▶ What needs to be done
The output is the lines below from the one with "A: The N(E)" through the one with "Answer: N(E) within", both included, printed exactly and with no other line.

[Stored data]
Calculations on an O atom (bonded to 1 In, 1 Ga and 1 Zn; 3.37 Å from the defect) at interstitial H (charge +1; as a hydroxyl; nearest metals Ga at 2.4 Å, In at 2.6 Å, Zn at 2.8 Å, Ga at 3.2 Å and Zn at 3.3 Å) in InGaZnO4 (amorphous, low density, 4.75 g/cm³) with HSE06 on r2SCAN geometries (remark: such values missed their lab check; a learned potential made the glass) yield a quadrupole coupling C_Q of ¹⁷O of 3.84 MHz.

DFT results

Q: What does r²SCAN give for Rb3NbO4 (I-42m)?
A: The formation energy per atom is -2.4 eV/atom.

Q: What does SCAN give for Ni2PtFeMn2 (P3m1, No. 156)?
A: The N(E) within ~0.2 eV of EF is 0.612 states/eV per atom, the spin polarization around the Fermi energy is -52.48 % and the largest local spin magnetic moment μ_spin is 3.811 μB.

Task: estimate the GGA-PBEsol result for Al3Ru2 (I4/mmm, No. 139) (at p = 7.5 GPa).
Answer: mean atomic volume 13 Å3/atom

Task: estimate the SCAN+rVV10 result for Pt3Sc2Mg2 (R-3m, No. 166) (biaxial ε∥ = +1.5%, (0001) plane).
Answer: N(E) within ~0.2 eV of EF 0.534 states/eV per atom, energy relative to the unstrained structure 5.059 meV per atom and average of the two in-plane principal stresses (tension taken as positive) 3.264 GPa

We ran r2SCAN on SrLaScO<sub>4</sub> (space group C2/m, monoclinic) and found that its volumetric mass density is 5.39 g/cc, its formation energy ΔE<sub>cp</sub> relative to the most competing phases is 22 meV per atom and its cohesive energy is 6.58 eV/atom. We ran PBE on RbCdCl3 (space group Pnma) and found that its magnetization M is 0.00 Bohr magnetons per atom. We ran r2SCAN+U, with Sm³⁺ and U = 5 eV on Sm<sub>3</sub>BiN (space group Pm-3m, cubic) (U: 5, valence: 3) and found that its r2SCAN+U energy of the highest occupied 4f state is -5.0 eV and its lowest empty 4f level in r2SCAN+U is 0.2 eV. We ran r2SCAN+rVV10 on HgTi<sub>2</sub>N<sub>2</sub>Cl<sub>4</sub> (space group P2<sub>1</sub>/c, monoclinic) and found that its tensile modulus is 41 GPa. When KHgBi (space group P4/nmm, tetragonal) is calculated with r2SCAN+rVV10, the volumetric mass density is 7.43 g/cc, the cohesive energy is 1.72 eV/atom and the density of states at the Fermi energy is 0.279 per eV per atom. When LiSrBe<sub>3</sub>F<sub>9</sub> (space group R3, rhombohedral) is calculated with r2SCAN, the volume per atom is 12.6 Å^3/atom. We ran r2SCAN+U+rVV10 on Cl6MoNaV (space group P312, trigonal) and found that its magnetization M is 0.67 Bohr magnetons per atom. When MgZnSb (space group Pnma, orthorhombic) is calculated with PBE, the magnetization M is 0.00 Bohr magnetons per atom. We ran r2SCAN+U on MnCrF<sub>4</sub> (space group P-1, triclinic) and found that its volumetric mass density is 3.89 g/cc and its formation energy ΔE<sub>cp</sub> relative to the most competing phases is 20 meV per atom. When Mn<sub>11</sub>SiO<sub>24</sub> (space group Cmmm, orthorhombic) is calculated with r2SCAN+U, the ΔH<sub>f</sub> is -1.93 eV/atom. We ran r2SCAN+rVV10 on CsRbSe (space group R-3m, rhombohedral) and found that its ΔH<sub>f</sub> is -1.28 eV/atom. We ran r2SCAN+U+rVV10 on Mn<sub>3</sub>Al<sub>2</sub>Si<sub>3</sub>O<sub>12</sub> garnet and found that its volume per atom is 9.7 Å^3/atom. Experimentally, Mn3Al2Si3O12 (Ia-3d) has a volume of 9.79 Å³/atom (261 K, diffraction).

▶ Task result
A: The N(E) within ~0.2 eV of EF is 0.612 states/eV per atom, the spin polarization around the Fermi energy is -52.48 % and the largest local spin magnetic moment μ_spin is 3.811 μB.

Task: estimate the GGA-PBEsol result for Al3Ru2 (I4/mmm, No. 139) (at p = 7.5 GPa).
Answer: mean atomic volume 13 Å3/atom

Task: estimate the SCAN+rVV10 result for Pt3Sc2Mg2 (R-3m, No. 166) (biaxial ε∥ = +1.5%, (0001) plane).
Answer: N(E) within ~0.2 eV of EF 0.534 states/eV per atom, energy relative to the unstrained structure 5.059 meV per atom and average of the two in-plane principal stresses (tension taken as positive) 3.264 GPa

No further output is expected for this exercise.